Participatory Action Research

Participatory Action Research

By Pacific Institute Staff

Participating in the decisions and activities of carrying out research can have a profound impact of empowering community members without previous training to understand, find solutions to, and communicate the challenges they face. Participatory Action Research is guided by the people affected by the issues being researched and is oriented toward action that will change the policies and institutions governing the issues. Facilitating meaningful participation in research entails new approaches that support trusting relationships, shared decision-making, and capacity-building.

Communities facing persistent environmental health and justice issues have the right to excellent research. We recognize that low-income communities and communities of color are too often subjected to extractive, irrelevant, and exploitative research – and when seeking out research find only inferior quality products and services available to them. The Pacific Institute engages in research processes and provides research products that reflect our principles of accuracy, relevance, rigor, accessibility, and usefulness. Our goal is produce research that reflects research standards used by peer-reviewed journals and is based on methods consistent with best practices by technical experts, while being entirely accountable to communities and supportive of building community power.
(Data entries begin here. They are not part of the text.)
Calculated properties

MgxZn1−xSiN2 (x = 0.25) in No. 33, chemically disordered alloy
functional: DFT-r2SCAN
ΔE_mix: -0.7 meV per atom
enthalpic interaction parameter: -0.015 eV per shared site
calculated density: 4.46 g/cm^3
excess volume relative to Vegard's law: 0.0 %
formula  symmetry  case  theory  remark  ionization potential [eV]  measured
Al2Si2O7  C2/c  (001) face, 8.8 Å thick layer  DFT-PBE  -  6.6  -
calcium magnesium silicide (CaMgSi)  Pnma  (001) face, 16.5 Å thick layer  DFT-PBEsol  -  2.6  -
LiAgF2  Pmn21  (110) surface, 8.5 Å film  DFT (LDA)  -  6.8  -
GeSiO4  P21/c  (001) surface, 9.4 Å film  DFT-PBEsol  -  7.0  -
diarsenic trisulfide (As2S3)  P21/c  2D sheet, 1-layer-thick film  HSE06@PBE  -  6.4  -
Ge4TeSe3  -  sheet  DFT (LDA)  -  4.3  -
rock-salt aluminum nitride  -  (001) face, 18.2 Å thick layer  HSE06@PBE  -  5.5  AlN (P63mc): ionisation energy = 9.5 eV (air-exposed epitaxial film, unchanged after sputter and anneal, synchrotron ARUPS)
BeMgO2  P3m1  (11-20) face, 4.5 Å thick layer  DFT (LDA)  -  5.8  -
ordered Sn0.5Ge0.5Se  P21/m  2D sheet, 2 layers thick  SCAN  -  4.9  -
MnBiSbTe4  R3m  sheet, 2 layers  PBE+D3(BJ)  -  4.4  -
ScBiSb2Se3Te3  Pm  2D sheet, 1-layer-thick film  DFT-HSE06  doubtful  5.8  -
ordered In0.5Ga0.5N  P3m1  (11-20) face, 10.1 Å thick layer  HSE06@PBE  -  6.1  -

Compound & Symmetry & Case & experiment & Functional & Remark & Result \\
\hline
tetragonal CrO$_{4}$Pd & I4$_{1}$md, No. 109 & vanadium substitutional on Cr, 1 in 4 & - & HSE06 hybrid DFT & - & substitution energy -2.19 eV \\
tetragonal Al$_{2}$PtYZn & I4mm, No. 107 & neutral Al on the Pt site, 25-atom cell, from the pure elements & - & HSE06 hybrid DFT & doubtful: it includes the strain energy of another functional's geometry & ΔE$_{f}$ 1.93 eV \\
monoclinic Co$_{3}$FeNi$_{6}$Pt$_{2}$V$_{4}$ & C2, No. 5 & - & - & MACE-MPA-0 (machine-learned potential) & - & transverse wave speed c$_{T}$ in a polycrystalline solid 3.091 km s⁻¹; θ$_{D}$ from elastic constants 447.4 K \\
orthorhombic BPdPt$_{2}$ & Cmcm, No. 63 & - & - & DFT-LDA & - & computed band gap 0.00 eV \\
tetragonal Au$_{8}$Rh & I4/mmm, No. 139 & (001) surface plane, 8.1 Å film & - & DFT (PBEsol) & - & E$_{vac}$ − E$_{F}$ 5.35 eV \\
hexagonal Bi$_{2}$O$_{9}$Si$_{3}$ & P6$_{3}$/m, No. 176 & Ir substitutional on Bi, 1 in 4 & - & r2SCAN meta-GGA & - & lattice parameter a 6.658 Å; length of lattice vector c 9.569 Å; average distance from the impurity site to the 3 nearest atoms 1.981 Å; relative change in volume per atom -4.756 % \\
In3SbTe2 & P-3m1 & (10-10) surface, 7.5 Å film & - & r2SCAN meta-GGA & - & CBM depth below vacuum 3.97 eV \\
tetragonal N$_{2}$SrTi & P4/nmm, No. 129 & - & band gap = 1.63 eV (polycrystal, optical absorption edge) & HSE06 hybrid DFT & - & computed min. direct gap 1.988 eV \\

A participatory research process can support many aspects of building community leadership capacity, including:

  • Identifying a common challenge or building a shared vision.
  • Investigating the root causes of that challenge.
  • Developing solutions to the challenge.
  • Building relationships with similarly affected individuals and allied organizations.
  • Delivering powerful, effective, and persuasive messages to communicate the need for action.
  • Measuring whether a solution or policy is in fact being implemented and whether it is effective.

When disadvantaged communities produce and share their knowledge, the process also often produces more accurate and complete research.